____ EXCERPT TO READ
Reputation: 69
I am using Pyspark
and I would like to create a function which performs the following operation:
Given data describing the transactions of train users:
+----+-------------------+-------+---------------+-------------+-------------+
|USER| DATE |LINE_ID| STOP | TOPOLOGY_ID |TRANSPORT_ID |
+------------------------+-------+---------------+-------------+-------------+
|John|2021-01-27 07:27:34| 7| King Cross | 171235| 03 |
|John|2021-01-27 07:28:00| 40| White Chapell | 123582| 03 |
|John|2021-01-27 07:35:30| 4| Reaven | 171565| 03 |
|Tom |2021-01-27 07:27:23| 7| King Cross | 171235| 03 |
|Tom |2021-01-27 07:28:30| 40| White Chapell | 123582| 03 |
+----+-------------------+-------+---------------+-------------+-------------+
I would like to get the number of times a combination of stops A-B, B-C, etc. have been made in a grouped of 30 minutes.
________
**TASK DETAILS:** According to the forum post about train transactions in Pyspark, how long is the time group in which the combinations of stops are to be counted?
____ DATA UNDER STUDY
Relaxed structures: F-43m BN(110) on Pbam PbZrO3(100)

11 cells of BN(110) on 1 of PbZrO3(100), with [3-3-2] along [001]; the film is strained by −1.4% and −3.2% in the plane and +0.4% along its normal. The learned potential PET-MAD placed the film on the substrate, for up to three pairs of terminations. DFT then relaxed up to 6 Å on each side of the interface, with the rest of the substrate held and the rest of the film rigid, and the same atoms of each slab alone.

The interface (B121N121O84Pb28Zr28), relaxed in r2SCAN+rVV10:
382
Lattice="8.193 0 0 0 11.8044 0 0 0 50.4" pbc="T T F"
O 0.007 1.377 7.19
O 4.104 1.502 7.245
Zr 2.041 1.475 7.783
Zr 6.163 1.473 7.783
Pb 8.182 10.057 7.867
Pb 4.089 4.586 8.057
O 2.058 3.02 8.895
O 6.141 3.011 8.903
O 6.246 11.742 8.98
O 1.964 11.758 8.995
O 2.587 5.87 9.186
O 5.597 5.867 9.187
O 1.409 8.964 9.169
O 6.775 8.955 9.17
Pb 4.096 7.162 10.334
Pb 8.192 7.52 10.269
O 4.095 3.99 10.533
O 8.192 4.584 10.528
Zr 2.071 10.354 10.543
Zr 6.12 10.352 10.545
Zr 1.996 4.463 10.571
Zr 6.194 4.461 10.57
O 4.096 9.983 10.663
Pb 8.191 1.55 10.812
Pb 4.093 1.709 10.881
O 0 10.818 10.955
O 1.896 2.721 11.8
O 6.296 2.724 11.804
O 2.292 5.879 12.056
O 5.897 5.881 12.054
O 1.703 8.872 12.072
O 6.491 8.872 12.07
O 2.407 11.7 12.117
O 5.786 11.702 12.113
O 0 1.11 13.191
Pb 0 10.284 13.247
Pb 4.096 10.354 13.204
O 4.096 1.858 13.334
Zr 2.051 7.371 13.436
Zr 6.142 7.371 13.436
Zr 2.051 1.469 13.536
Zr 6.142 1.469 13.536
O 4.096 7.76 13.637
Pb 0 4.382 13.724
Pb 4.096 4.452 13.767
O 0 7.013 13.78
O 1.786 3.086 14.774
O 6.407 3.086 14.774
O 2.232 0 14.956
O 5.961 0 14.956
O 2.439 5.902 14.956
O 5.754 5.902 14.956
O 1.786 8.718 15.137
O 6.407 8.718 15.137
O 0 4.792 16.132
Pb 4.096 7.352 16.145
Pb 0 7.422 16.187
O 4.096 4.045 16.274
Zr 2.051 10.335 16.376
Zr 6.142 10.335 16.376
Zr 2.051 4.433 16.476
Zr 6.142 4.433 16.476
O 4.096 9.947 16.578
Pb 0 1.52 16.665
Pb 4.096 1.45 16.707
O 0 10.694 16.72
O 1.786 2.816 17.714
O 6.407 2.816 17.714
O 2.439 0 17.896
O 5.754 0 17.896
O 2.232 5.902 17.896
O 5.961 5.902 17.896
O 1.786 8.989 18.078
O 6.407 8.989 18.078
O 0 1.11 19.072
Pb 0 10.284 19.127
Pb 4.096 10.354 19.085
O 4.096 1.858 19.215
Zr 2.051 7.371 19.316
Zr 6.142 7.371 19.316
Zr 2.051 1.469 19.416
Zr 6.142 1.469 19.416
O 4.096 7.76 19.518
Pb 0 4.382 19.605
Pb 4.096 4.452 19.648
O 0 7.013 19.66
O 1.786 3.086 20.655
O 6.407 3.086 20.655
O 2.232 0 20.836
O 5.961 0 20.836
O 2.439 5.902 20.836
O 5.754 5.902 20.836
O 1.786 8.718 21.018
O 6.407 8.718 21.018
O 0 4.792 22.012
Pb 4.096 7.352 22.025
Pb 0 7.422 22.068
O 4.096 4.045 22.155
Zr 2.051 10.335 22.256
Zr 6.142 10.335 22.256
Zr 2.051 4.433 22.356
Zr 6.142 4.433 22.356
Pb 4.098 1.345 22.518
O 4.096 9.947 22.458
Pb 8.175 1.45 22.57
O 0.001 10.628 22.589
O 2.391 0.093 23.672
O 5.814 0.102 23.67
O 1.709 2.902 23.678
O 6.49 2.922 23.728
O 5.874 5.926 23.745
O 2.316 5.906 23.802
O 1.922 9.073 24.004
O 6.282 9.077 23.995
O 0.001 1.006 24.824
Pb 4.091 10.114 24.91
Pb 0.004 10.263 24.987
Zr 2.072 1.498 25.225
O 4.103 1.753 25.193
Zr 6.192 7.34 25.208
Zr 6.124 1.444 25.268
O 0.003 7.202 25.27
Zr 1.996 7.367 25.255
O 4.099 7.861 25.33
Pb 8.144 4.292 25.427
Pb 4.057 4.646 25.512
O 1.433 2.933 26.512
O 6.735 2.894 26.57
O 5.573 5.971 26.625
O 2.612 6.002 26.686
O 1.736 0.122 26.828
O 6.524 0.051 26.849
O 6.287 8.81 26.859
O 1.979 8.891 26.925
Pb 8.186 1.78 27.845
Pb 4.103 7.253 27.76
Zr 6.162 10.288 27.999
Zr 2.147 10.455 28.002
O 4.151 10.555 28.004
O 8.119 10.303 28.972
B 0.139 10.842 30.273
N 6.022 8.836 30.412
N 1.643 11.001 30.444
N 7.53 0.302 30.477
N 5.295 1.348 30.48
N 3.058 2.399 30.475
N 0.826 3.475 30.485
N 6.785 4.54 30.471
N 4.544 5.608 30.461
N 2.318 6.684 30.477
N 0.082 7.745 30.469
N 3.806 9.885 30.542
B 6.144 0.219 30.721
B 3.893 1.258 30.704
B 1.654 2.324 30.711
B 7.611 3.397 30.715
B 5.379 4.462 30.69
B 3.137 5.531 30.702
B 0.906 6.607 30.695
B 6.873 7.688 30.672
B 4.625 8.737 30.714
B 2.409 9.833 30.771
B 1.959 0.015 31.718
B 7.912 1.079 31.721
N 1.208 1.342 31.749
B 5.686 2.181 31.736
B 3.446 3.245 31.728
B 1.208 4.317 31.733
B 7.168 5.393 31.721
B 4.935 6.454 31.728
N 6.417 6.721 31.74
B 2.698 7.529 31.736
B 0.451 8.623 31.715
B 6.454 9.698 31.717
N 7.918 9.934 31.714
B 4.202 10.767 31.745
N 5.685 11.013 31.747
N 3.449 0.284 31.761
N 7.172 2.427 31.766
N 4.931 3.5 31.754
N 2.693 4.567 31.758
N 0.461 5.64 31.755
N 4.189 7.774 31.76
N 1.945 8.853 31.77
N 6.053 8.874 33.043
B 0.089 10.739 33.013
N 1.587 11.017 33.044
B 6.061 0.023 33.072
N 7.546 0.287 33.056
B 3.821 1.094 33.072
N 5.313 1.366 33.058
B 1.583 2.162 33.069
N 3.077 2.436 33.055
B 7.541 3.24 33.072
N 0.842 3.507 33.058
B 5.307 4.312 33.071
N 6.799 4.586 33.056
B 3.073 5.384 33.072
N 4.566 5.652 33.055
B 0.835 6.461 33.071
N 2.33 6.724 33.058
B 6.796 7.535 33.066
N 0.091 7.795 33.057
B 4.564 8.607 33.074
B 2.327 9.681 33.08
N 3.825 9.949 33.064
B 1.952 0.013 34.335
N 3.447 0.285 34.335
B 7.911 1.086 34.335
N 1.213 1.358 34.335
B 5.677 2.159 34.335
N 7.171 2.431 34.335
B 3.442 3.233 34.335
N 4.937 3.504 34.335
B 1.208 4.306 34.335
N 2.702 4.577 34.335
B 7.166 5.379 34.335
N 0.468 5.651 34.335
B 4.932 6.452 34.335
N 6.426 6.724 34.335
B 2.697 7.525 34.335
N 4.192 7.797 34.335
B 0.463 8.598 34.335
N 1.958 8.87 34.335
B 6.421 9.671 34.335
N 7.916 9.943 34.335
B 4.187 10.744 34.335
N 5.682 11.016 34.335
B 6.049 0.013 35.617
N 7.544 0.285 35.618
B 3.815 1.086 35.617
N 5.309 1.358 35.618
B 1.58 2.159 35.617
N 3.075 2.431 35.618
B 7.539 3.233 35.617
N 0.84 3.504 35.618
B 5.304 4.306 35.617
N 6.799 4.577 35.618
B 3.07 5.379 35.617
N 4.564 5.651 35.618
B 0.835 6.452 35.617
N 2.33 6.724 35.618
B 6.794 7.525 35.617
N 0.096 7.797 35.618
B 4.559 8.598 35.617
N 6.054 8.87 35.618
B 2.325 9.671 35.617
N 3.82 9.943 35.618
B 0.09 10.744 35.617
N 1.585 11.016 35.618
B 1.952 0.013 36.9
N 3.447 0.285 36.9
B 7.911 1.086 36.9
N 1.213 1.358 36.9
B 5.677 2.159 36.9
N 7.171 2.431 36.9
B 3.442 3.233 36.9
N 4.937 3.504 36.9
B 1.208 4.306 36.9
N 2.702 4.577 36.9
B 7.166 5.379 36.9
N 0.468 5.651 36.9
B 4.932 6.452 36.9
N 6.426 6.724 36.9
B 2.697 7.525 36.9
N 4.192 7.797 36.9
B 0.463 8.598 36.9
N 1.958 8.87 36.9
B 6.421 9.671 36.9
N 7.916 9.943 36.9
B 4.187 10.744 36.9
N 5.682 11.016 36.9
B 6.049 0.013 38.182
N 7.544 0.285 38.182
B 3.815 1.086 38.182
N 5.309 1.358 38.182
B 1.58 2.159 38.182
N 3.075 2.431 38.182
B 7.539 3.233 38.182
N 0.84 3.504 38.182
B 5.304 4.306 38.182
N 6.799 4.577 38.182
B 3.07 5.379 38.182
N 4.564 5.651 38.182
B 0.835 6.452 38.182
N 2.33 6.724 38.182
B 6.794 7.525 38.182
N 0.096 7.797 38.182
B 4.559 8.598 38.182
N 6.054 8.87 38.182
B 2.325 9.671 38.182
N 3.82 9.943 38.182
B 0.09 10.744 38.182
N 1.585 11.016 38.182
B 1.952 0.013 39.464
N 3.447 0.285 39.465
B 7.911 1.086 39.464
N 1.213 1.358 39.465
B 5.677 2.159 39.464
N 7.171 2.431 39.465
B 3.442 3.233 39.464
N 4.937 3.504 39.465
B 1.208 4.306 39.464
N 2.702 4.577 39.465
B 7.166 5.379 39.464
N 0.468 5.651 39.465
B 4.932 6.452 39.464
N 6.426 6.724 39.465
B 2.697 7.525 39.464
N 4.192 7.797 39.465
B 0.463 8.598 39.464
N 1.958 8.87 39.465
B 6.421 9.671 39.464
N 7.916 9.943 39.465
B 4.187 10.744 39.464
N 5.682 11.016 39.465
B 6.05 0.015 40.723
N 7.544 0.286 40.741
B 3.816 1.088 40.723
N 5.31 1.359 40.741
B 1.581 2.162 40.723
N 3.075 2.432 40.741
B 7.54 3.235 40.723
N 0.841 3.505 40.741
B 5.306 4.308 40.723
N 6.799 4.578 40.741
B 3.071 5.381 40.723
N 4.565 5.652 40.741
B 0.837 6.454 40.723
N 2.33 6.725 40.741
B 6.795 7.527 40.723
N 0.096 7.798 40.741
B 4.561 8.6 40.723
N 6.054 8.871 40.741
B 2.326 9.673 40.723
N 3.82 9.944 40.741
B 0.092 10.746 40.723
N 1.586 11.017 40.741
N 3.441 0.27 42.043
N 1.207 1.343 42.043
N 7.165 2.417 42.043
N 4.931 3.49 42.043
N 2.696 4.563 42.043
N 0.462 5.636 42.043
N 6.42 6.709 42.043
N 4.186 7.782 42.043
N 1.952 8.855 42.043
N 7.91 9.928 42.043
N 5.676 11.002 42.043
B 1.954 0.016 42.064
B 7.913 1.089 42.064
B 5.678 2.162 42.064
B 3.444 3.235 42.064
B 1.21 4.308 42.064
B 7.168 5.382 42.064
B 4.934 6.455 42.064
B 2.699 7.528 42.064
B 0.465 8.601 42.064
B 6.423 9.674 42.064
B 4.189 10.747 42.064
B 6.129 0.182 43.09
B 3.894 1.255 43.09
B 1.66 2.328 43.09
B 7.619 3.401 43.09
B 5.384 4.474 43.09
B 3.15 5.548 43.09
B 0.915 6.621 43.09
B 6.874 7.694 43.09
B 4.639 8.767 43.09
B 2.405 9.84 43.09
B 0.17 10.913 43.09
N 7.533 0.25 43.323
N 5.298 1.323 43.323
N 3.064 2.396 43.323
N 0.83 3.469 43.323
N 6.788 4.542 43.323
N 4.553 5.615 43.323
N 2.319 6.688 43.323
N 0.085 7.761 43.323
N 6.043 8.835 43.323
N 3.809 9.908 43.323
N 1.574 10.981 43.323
________
**WORKED SOLUTION:** 30 minutes